I was asking my son no 1 the other day…”Can you think of any things I can blog about?” He suggested that as have all these journals in boxes upstairs why don’t I go thought them…….so I took his advice and here is something from Journal no 29 written in 2007.
Reflections on the Day after my brothers funeral.
I hope this will not upset any family that happen to read it.
It is taken almost word for word from the journal that I wrote it in.
Yesterday was the 2nd of May and it was the day I said goodbye to my brother Gordon. I had made arrangements with another brother to travel upcountry to attend his funeral. I had to leave Guildford to meet my brother at the railway station. When I got up I felt awful, my stomach all chewed up etc. My brother rang me to make sure I was up, Ron came over to the bus stop to see me off. My brother and I were coming back on the same day. I met my brother at the train station and we caught the 6.55 am to Waterloo. It was so good to see him as we had not met up for several years….but I do wish it had been in different circumstances.

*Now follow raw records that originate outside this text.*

r²SCAN predicts that Ti4NbFe5 in P4/mmm has a log moment slope with log volume of 4.87 and a hydrostatic bulk modulus of 187 GPa.
r²SCAN predicts that CaCo2In5 in Immm has a log moment slope with log volume of 2.88 and a hydrostatic bulk modulus of 56.9 GPa.
r²SCAN gives Mn2MoAl in Fm-3m a log moment slope with log volume of 1.10 and a hydrostatic bulk modulus of 132 GPa.
r²SCAN predicts that Pd2VSe4 in C2/m has a log moment slope with log volume of 1.29 and a hydrostatic bulk modulus of 79.4 GPa.
r²SCAN gives Ce2O2S in P-3m1 a log moment slope with log volume of 0.13 and a hydrostatic bulk modulus of 100 GPa.
r²SCAN gives Ti8CN2 in C2/m a log moment slope with log volume of 13.5 and a hydrostatic bulk modulus of 161 GPa.
r²SCAN gives TiCoRuZn in P4mm a log moment slope with log volume of 2.45 and a hydrostatic bulk modulus of 178 GPa.
r²SCAN predicts that CeCu2In in Fm-3m has a log moment slope with log volume of 1.52 and a hydrostatic bulk modulus of 79.8 GPa. As measured, it has a bulk modulus of 97 GPa (295 K, powder X-ray diffraction under pressure).
r2SCAN+rVV10 gives VTeSe in C2/m a log moment slope with log volume of 0.39 and a hydrostatic bulk modulus of 30.0 GPa.
r²SCAN gives Hf2V3Al in R-3m a log moment slope with log volume of 4.06 and a hydrostatic bulk modulus of 110 GPa.
r2SCAN+rVV10 predicts that EuAgBi in P6_3/mmc has a log moment slope with log volume of -0.02 and a hydrostatic bulk modulus of 39.3 GPa.
r2SCAN+rVV10 predicts that MnCrS4 in C2/m has a log moment slope with log volume of 0.53 and a hydrostatic bulk modulus of 43.2 GPa.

Even though it was a very sad day….it was also really special to spend all that time with Derek…..we had a lot of catching up to do. We had a long 4-hour journey from Waterloo to Darlington and the return journey. We talked and talked…I am sure we learnt a lot of new things about each other. We shared a lot of memories, things I had not known. He talked a lot about his army life and I shared memories of mine and Ron’slife and the moves we had had. And we also talked about our brother.
I had really worried about the London underground but I felt completely safe with him as he commuted up to London every day as he worked in Harley St.
We had some time to wait at Kings X so he treated me to breakfast…I could not face a full English which he had but settled on egg/bacon roll and a cup of tea. Our train arrived and we settled down for the long journey each with our own thoughts. That journey seemed really long. Derek opened his briefcase and apart from the newspaper, it was packed full of Buns, bottled water and energy bars. My lovely sister in law Ursula made sure we would not go hungry.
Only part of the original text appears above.